The 1000V kneepoint is high but not out of the question for a Class X CT. They are designed specifically to have a very high kneepoint voltage - essentially lots of high grade iron in the core to give a low mag current and low core flux. Common CTs have a much lower kneepoint.
Strictly it is not voltage than we are short of, but magnetic flux. Increasing the flux is achieved by circulating more current, which is achieved by applying more voltage, up to the point where the core saturates. The only options to avoid saturation are: bigger core, or more turns, or higher frequency. The idea of series CTs is interesting - essentially it gives the effect of a bigger core. The easiest way to picture it is that for a given core at a given frequency, the volts/turn is a constant. If the volts/turn is not large enough to circulate rated current, the core will saturate.
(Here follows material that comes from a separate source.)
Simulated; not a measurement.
{"formula": "CrPTeS3", "space_group": "C2/m", "property": "refractive index and optical absorption", "method": {"name": "r²SCAN+rVV10 by independent particles, moved to HSE06's gap, without excitons, local fields, phonons or spin–orbit coupling", "program": "dft", "known_error": "We have no test on magnets, and in our tests on 54 other crystals with direct gaps over 1.2 eV, it missed the refractive index measured below the gap by 3% on average."}, "notes": ["In a magnet one shift for all transitions is crude, and those within an ion's own shell, which colour many such crystals, are missing. Its magnetic order, with its orbitals, has less symmetry than the given structure, and so adds to any difference between polarisations. Domains, or warmth, would average that part out. Local fields would lower the index and the absorption most for light polarised perpendicular to its layers. In our tests on four layered semiconductors, that index less the one within the layers was 0.2 to 0.6 too high, so a large birefringence may be half the real one, and a small one many times too small or of the wrong sign. If p, d or f levels of Te form a band edge, spin–orbit coupling mixes them, which can brighten a weak or forbidden transition, though not one that parity forbids, and can shrink the spread between polarisations.", "HSE06 can open a false gap in a magnetic chalcogenide, pnictide or intermetallic compound of V, Cr, Fe, Co or Ni that is really a metal, or make a real gap far too wide: in one of our tests three times the measured one.", "The onsets share the error of HSE06's gap. In our tests on 44 magnetic insulators of 3d metals, HSE06 missed the measured gap, mostly an edge of absorption, by 0.7 eV on average, and was usually too wide.", "The remaining notes are on the crystal's structure and ground state.", "Without a U, the gap in r²SCAN+rVV10 of a compound with moments on an open d shell can be several times too narrow.", "r²SCAN+rVV10 can choose the wrong magnetic order, or give one to a crystal that really has none."], "caution": "Some of these results are doubtful; see the notes after them.", "structure": {"cell": {"a": 11.77, "b": 7.607, "c": 6.243, "beta": 90.88}, "sites": [["Cr", "4g", 0, 0.2287, 0], ["P", "4i", 0.1939, 0, 0.1565], ["Te", "4i", 0.4033, 0, 0.222], ["S", "4i", 0.1222, 0, 0.8485], ["S", "8j", 0.1356, 0.2253, 0.2884]], "relaxed_in": "r²SCAN+rVV10", "starting_structure": "a calculated one from the Open Quantum Materials Database"}, "values": {"refractive_index_at_long_wavelengths": 2.79, "electronic_permittivity": 7.76, "refractive_index_at_589_nm": 3.33, "refractive_index_at_589_nm_by_polarisation": {"along c": 2.76, "at 3° from b": 3.42, "nearly perpendicular to the bc plane": 3.74}, "birefringence_at_long_wavelengths": 0.542, "birefringence_at_589_nm": 0.978, "abbe_number": null, "onset_of_direct_absorption_at_1_per_μm_eV": 2.03, "onset_above_band_gap_eV": 0.46, "onset_of_direct_absorption_at_10_per_μm_eV": 2.43, "direct_absorption_at_589_nm_per_μm": 2.1, "efficiency_of_an_ideal_solar_cell_0.5_μm_thick_by_direct_absorption_percent": 16.0}, "ground_state": {"method": "r²SCAN+rVV10", "program": "dft", "energy_above_hull_meV_per_atom": 70, "magnetic_order": "antiferromagnetic"}, "notes_on_the_results": {"notes": ["Every transition is moved up by 0.56 eV, which makes the least direct gap 1.97 eV, as in HSE06. The band gap in HSE06 is 1.57 eV, and without phonons nothing is absorbed between the two.", "The transition across r²SCAN+rVV10's least direct gap is forbidden or nearly so: its Kane energy 2|p|²/m is under 0.01 eV. The first transition at that point whose mean Kane energy is 1 eV or more lies 1.50 eV higher.", "Some polarisation reaches 1 per μm at 2.01 eV, and at 2.23 eV all of them do, a spread of 0.22 eV. The first polarisation lies at 29° from a and the last at 15° from c, 73° apart.", "Up to 9 eV, the mean ε₂, smoothed by 0.1 eV, has peaks of 7.3 at 3.1 eV, 7.9 at 4.2 eV and 6.1 at 8.0 eV.", "Light of 589 nm lies above the direct gap, so the index there is the real part of a complex one, which we haven't tested and which can change fast with the wavelength. The mean index rises by 0.5057 from 656 to 486 nm, for an Abbe number of 4.6, which doesn't count, since the crystal absorbs at or near those wavelengths.", "Sunlight (AM1.5G) offers 26.4 mA/cm² above the band gap of 1.57 eV, of which a film 500 nm thick on a mirror, with no reflection at its front, absorbs 13.8 by direct transitions. With only the radiative loss of a perfect absorber with that gap, a film's efficiency would be 16.0%. With so indirect a gap a real film also absorbs with a phonon's help, as silicon does, and could be far more efficient."]}, "run_times": {"this_property": ["HSE06 single point with band energies (24 atoms, 18 k-points, bands at 8 k-points, spin-polarised): 52 s on 32 vCPUs (AMD EPYC).", "PBEsol+U single point (24 atoms, 4 k-points, spin-polarised): 10 s on 4 vCPUs (AMD EPYC).", "HSE06 single point (24 atoms, 18 k-points, spin-polarised): 2.0 min on 32 vCPUs (Intel Xeon).", "r²SCAN+rVV10 single point with independent-particle optics (24 atoms, 108 k-points, 230 bands, k·p interpolation between the k-points, spin-polarised): 3.1 min on 16 vCPUs (AMD EPYC).", "r²SCAN+rVV10 single point with independent-particle optics (24 atoms, 108 k-points, 1 k-point for the optics, 55 empty bands, spin-polarised): 2.6 min on 16 vCPUs (AMD EPYC).", "Together these used 3.0 vCPU-hours."]}}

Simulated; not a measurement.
{"formula": "BaPt2S3", "space_group": "P4_12_12", "property": "point defect", "of": {"defect": "interstitial H"}, "method": {"name": "DD-RSH-CAM supercell at one k-point, with the atoms held where r²SCAN left them after a search in PBEsol, and corrected for its size", "program": "VASP 6.6.1, with our DFT code for the band gap and the permittivities, and pydefect 0.10.1 for the correction", "known_error": "Hydrogen's levels were 0.13 eV from measured ones on average in eight semiconductors."}, "notes": ["Charges from +1 to −1 were calculated, in a supercell of 48 atoms whose images lie 9.6 Å apart. There, at one mean-value k-point, away from Γ, VASP relaxed 13 defect structures with PBEsol, and then, with r²SCAN, the best at each charge that the defect held. A relaxation stops, often at its first step in the second functional, once it is predicted to gain under 4 meV more in the first or 8 meV in the second, and that gain is counted. One that runs out of steps may have up to 50 meV left. The size correction (after Kumagai and Oba) uses a static permittivity of 13.5 to 17.0 by axis.", "Only its likeliest places were calculated, so a lower one may have been missed. Only the nearest neighbours are listed, so longer bonds may be left out.", "The remaining notes are on the crystal's structure and ground state.", "The gap in r²SCAN is typically 20 to 30% too narrow, by our tests."], "caution": "Some of these results are doubtful; see the notes after them.", "values": {"host_band_gap_eV": 2.49, "stable_charges": [1, -1], "further_charges_may_be_stable": true, "transition_levels": [{"charges": "+1/-1", "above_valence_band_eV": 1.72, "below_conduction_band_eV": 0.77}]}, "structure": {"cell": {"a": 6.815, "c": 12.387}, "sites": [["Ba", "4a", 0.1768, 0.1768, 0], ["Pt", "8b", 0.0062, 0.25, 0.3749], ["S", "4a", 0.7444, 0.7444, 0], ["S", "8b", 0.165, 0.256, 0.7461]], "relaxed_in": "r²SCAN", "starting_structure": "a measured one from the Crystallography Open Database"}, "ground_state": {"method": "r²SCAN", "program": "our DFT code", "energy_above_hull_meV_per_atom": 0, "magnetic_order": "none"}, "notes_on_the_results": {"notes": ["VASP then ran DD-RSH-CAM on three of the defect's structures and on the perfect cell, with the atoms held. Those are the states that were stable in r²SCAN or might become so, and the hybrid hasn't tested any other charge. The valence-band top is the perfect cell's highest level, moved by r²SCAN's step from its k-point to the true top, and the gap of 2.5 eV is DD-RSH-CAM's by our DFT code. These values leave out spin–orbit coupling, which narrows the ground state's gap by 0.02 eV. DD-RSH-CAM's share of exact exchange falls from 100% at short range to 13% at long range, which is the inverse of the crystal's electronic permittivity, and is half way between at 0.4 Å. Where a band edge is made of d levels whose shell isn't full, DD-RSH-CAM's gap can be far too wide: by 1 to 3 eV in the monoxides from MnO to NiO (Liu et al., 2020, J. Phys.: Condens. Matter 32, 015502). In our tests it is 0.7 eV too wide in TiO₂, whose shell is empty, and in LiCoO₂, whose cobalt has no moment, it is 6.5 eV where HSE06 gives 4.2.", "As the Fermi level rises through the gap, the defect's charge goes from +1 to −1. (+1/−1) lies 1.72 eV above the valence-band top and 0.77 eV below the conduction-band bottom. It takes more than one electron at once, but there the charge 0 lies 0.08 eV higher, so near that a negative U isn't shown.", "Counting from the valence-band top, the study from r²SCAN's energies, in HSE06's gap of 2.1 eV, has (+1/0) at 1.25 eV; (0/−1) at 1.33 eV. That puts (+1/0) 0.83 eV and (0/−1) 0.74 eV below HSE06's conduction-band bottom.", "At a charge of +1, it has 1 S at 1.35 Å. At a charge of −1, it has 1 Pt at 1.81 Å and 2 Ba at 2.58 to 2.62 Å.", "At a charge of −1 at least one starting structure didn't settle, or rearranged the whole cell, and is left out.", "Another form of this crystal is 4 meV per atom lower, so this one may be unstable to a distortion that this supercell can't hold."]}, "run_times": {"this_property": ["Our DFT code, r²SCAN DFPT permittivity and Born charges with their ground state (24 atoms, 36 k-points, further k-points of its own for the field's response): 2.9 min on 16 vCPUs (Intel Xeon).", "Our DFT code, RPA@r²SCAN dielectric matrix at one q-point with its ground state (24 atoms, 2 k-points, 2,400 empty bands, 100 eV screening cutoff): 2.2 min on 16 vCPUs (AMD EPYC).", "Our DFT code, DD-RSH-CAM single point (24 atoms, 32 k-points): 2.4 min on 32 vCPUs (AMD EPYC).", "Our DFT code, DD-RSH-CAM's screened stand-in single point with band energies (24 atoms, 32 k-points, bands at 3 k-points): 3.5 min on 32 vCPUs (AMD EPYC).", "Our DFT code, r²SCAN single point (24 atoms, 16 k-points): 16 s on 4 vCPUs (AMD EPYC).", "Our DFT code, HSE06 single point with band energies (24 atoms, 32 k-points, bands at 3 k-points): 3.0 min on 32 vCPUs (AMD EPYC).", "Our DFT code, r²SCAN single point with band energies (24 atoms, 75 k-points, bands at 4 k-points): 16 s on 16 vCPUs (AMD EPYC).", "Our DFT code, r²SCAN DFPT Γ-point phonons, permittivity and Born charges with their ground state (24 atoms, 36 k-points, further k-points of its own for the field's response): 3.7 min on 16 vCPUs (AMD EPYC).", "pydefect, finite-size charge corrections, 15 runs: 2 to 3 s each on 4 vCPUs (AMD EPYC), summing to 39 s.", "Its runs, timed or not, include those on the perfect crystal, and the semilocal search for the defect's structures."]}}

The big distribution transformer I suggested using would give about 27V on open circuit rather than 1V or 2V - they are fairly easy to rent over here in the UK. I'm pretty sure such a transformer would withstand a 200% overload for 90 seconds - the thermal mass is huge. The big unknown is the mechanical integrity of the winding and leadouts - they are designed to withstand massive short duration faults, not smaller sustained faults. This is essentially a fault-level test we are discussing.
You have made a very good suggestion: "Let's look at what he does have". Even the big primary injection set is going to take more power than the 277V supply to his lab can handle.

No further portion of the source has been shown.